Hoegh-Guldberg, Dove, Kline, and Kirkwood prepared a proposal to the Australian Research Council (ARC) to set up an ocean-acidification experiment at Heron Island, off the northeastern coast of Australia. According to Kline, now at the Scripps Institution of Oceanography, “We modified the MBARI FOCE system for application to the challenging conditions found on coral reefs, including warm temperatures, high flow rates, high UV [ultraviolet radiation], and high wave energy. Our goal was to test the impact of ocean acidification on coral reef organisms in as natural a reef setting as possible.”

After the funding came through, Hoegh-Guldberg and Kline assembled a team to begin setting up the system. They faced a number of unexpected challenges, including finding a way to power the computerized control systems. Kirkwood suggested using wind and solar power, and helped redesign the system accordingly.

A number of other MBARI researchers also contributed to the project. Engineer Kent Headley spent many hours working on the complicated software needed to control the cpFOCE, and traveled to Australia to help debug the system. Thomas Maughan designed the pH sensors. Ed Peltzer, a marine chemist, made essential calculations regarding the complicated physical and chemical processes involved in mixing carbon dioxide with seawater.

Much of this work was done for free, as part of MBARI’s commitment to technology transfer—that is, the sharing of technology and knowledge developed at MBARI with researchers elsewhere. In the case of the cpFOCE, MBARI’s involvement was key to the success of the project.

By December 2009, the cpFOCE test system was ready to run. It consisted of three clear plastic flumes, each about one meter long. Seawater enriched in carbon dioxide was injected into one of the flumes so that the pH of the water was consistently 0.06 pH units lower than the pH of the surrounding seawater. A second flume was maintained at 0.22 pH units below background levels, while a third plume contained unadulterated seawater as a control. The system was controlled using a waterproof computer system mounted in a floating raft and powered by solar panels and a wind generator.
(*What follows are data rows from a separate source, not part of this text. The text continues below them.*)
DFT-r2SCAN run on BaFe2S3 [Amm2] finished: density = 4.26 g/cm³, cohesive energy = 4.61 eV/atom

First-principles data

Compound, Symmetry, System, Theory, Remark, Result
SiO2, "Cmcm, No. 63", +1% equibiaxial strain in (100), Tersoff (force field), -, total energy per atom referenced to zero strain 1.464 meV atom⁻¹; mean in-plane stress (negative in compression) 1.207 GPa
ScInAlN3, "P3m1, No. 156", -0.5% equibiaxial strain in (0001), WC, -, total energy per atom referenced to zero strain 0.919 meV atom⁻¹; mean in-plane stress (negative in compression) -2.500 GPa
YNbO4, "I-4m2, No. 119", +2.4% equibiaxial strain in (100), MACE-MPA-0 (machine-learned potential), -, total energy per atom referenced to zero strain 12.04 meV atom⁻¹; mean in-plane stress (negative in compression) 4.987 GPa
rutile SnO2, -, +2% equibiaxial strain in (001), PBE+D3(BJ), -, total energy per atom referenced to zero strain 8.348 meV atom⁻¹; mean in-plane stress (negative in compression) 5.307 GPa
Al2AsP, "P3m1, No. 156", +1.5% equibiaxial strain in (10-10), GFN1-xTB (tight binding), -, total energy per atom referenced to zero strain 3.827 meV atom⁻¹; mean in-plane stress (negative in compression) 1.873 GPa
Mg2Zn5O7, "R3m, No. 160", "under biaxial strain of +1% in the (10-10) plane, other dimensions fixed", MACE-MPA-0+D3(BJ) (machine-learned potential), -, total energy per atom referenced to zero strain 2.278 meV atom⁻¹; mean in-plane stress (negative in compression) 2.944 GPa
Th3Al2, "P4/mbm, No. 127", +1.5% equibiaxial strain in (001), PET-MAD-S 1.6 (machine-learned potential), -, total energy per atom referenced to zero strain 0.849 meV atom⁻¹; mean in-plane stress (negative in compression) 0.436 GPa
Hf4Co7Ge6, Im-3m, -2.4% biaxial strain in the (110) plane, PET-OMat-S (machine-learned potential), -, total energy per atom referenced to zero strain 18.71 meV atom⁻¹; mean in-plane stress (negative in compression) -9.013 GPa
BaSiO3, "Amm2, No. 38", -1% equibiaxial strain in (001), RPBE, -, total energy per atom referenced to zero strain 1.814 meV atom⁻¹; mean in-plane stress (negative in compression) -2.108 GPa
WMoS2Se2, "P-3m1, No. 164", uniaxially strained by +1% along [1-100], PBE+D3(BJ), -, total energy per atom referenced to zero strain 1.096 meV atom⁻¹; σ_uniaxial (tensile > 0) 1.999 GPa
3C-SiC, -, +0.5% equibiaxial strain in (001), PET-MAD-S 1.6 (machine-learned potential), -, total energy per atom referenced to zero strain 0.630 meV atom⁻¹; mean in-plane stress (negative in compression) 1.936 GPa
W3MoGe2Si6, "C2/m, No. 12", -1% equibiaxial strain in (100), PET-OMat-S (machine-learned potential), -, total energy per atom referenced to zero strain 3.916 meV atom⁻¹; mean in-plane stress (negative in compression) -4.552 GPa
PdPtNi2O4, "C2/m, No. 12", "under biaxial strain of +2.4% in the (100) plane, other dimensions fixed", LDA, doubtful, total energy per atom referenced to zero strain 15.40 meV atom⁻¹
Sn2GeTe3, P-3m1, +2.4% shear strain between [1-100] and [0001], optB88-vdW, -, total energy per atom referenced to zero strain 2.520 meV atom⁻¹; shear stress τ 1.043 GPa
Heusler MnNi2Sn, -, uniaxially strained by -1% along [110], MACE-MPA-0 (machine-learned potential), -, total energy per atom referenced to zero strain 0.368 meV atom⁻¹; σ_uniaxial (tensile > 0) -0.806 GPa
AlVRe2, F-43m, +3% uniaxial strain along [001], GGA-PBE, doubtful: it includes the strain energy of another functional's geometry, total energy per atom referenced to zero strain 1.343 meV atom⁻¹
HfZr2TiO8, P2/m, +2% biaxial strain in the (001) plane, r²SCAN, -, total energy per atom referenced to zero strain 9.278 meV atom⁻¹; mean in-plane stress (negative in compression) 6.084 GPa
AuAg3, "Cmmm, No. 65", "ε = +3% along [001], all other strain components zero", EAM (force field), -, total energy per atom referenced to zero strain 7.185 meV atom⁻¹; σ_uniaxial (tensile > 0) 4.226 GPa
Mn2PtPd, "Pmmm, No. 47", uniaxially strained by +1.2% along [100], PET-OMat-S (machine-learned potential), doubtful: it relaxed to a cell whose proportions differ from the given one's by over 8%, total energy per atom referenced to zero strain 0.609 meV atom⁻¹; σ_uniaxial (tensile > 0) 0.972 GPa
TaNbO5, "Cm, No. 8", strained +4.5% in shear between [100] and [010], GGA-PBE, -, total energy per atom referenced to zero strain 2.126 meV atom⁻¹; shear stress τ 1.053 GPa
Ti2HfCN2, P3m1, "+2.4% biaxial strain in the (0001) plane, other dimensions held", PET-OMat-S (machine-learned potential), -, total energy per atom referenced to zero strain 21.87 meV atom⁻¹; mean in-plane stress (negative in compression) 13.14 GPa
SnSi4Ge5, "Cm, No. 8", +2.4% equibiaxial strain in (010), PET-OMat-S (machine-learned potential), -, total energy per atom referenced to zero strain 11.86 meV atom⁻¹; mean in-plane stress (negative in compression) 3.266 GPa
Ga3AlP2As2, Cm, -1.5% uniaxial strain along [001], GFN1-xTB (tight binding), -, total energy per atom referenced to zero strain 1.401 meV atom⁻¹; σ_uniaxial (tensile > 0) -1.349 GPa
In6PAs4Sb, "Pm, No. 6", -1% equibiaxial strain in (001), PET-OMAD-S+D3(BJ) (machine-learned potential), -, total energy per atom referenced to zero strain 1.902 meV atom⁻¹; mean in-plane stress (negative in compression) -1.122 GPa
orthorhombic BaCl2 in Pnma, (010) surface, 4.7 Å film; DFT-PBEsol; electron affinity: 2.13 eV
wurtzite CdS(101̄0) in P6₃mc, No. 186, film 10.7 angstroms in thickness; DFT-r2SCAN; electron affinity: 4.32 eV [measured: CdS (P63mc): electron affinity 4.5 eV (n-type)]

Although the cpFOCE system operated for about a year, the recent paper in Scientific Reports describes the results of a three-day test period in December 2009. During this period, chemical conditions in each flume were monitored every three hours. The researchers also placed corals and algae within each flume and monitored their growth.

The initial experiment showed that pH levels vary greatly from hour to hour in the coral-reef-flat environment. During this three-day experiment, the pH of the surrounding seawater varied from about 7.8 to 8.4, depending on the tide and the day/night cycle.

The goal of the experiment was to have conditions in the flumes exactly mimic these same cycles, but with very small but consistent differences in pH. As documented in the recent paper, the three-day experiment proved that the cpFOCE could meet this goal except when tidal currents became particularly strong. As Kline put it, “The cpFOCE is an important new experimental system to study in situ impacts of ocean acidification on coral reef ecosystems.”

Kirkwood says, “The cpFOCE system was important because it was the first iteration of what we now call the ‘xFOCE’ concept. The idea is to create a generic system that can be adapted to test the effects of ocean acidification in a variety of settings. We wanted to provide something as simple and inexpensive as possible, but still customizable, using open-source software and hardware. Ideally it would be something that a three-person team could put together in about six months for about $250,000. We haven’t quite gotten there yet, but that’s our goal”.

Since the cpFOCE was completed, Kirkwood has been helping plan and install other xFOCE installations off the coasts of California, France, England, and even Antarctica. “We’re trying to build up a community of users,” says Kirkwood. “That way the members of the community can help support each other when problems arise. We’ve got some experienced folks in Australia and France already. It will be great to see this technology and expertise expand to other areas as well.”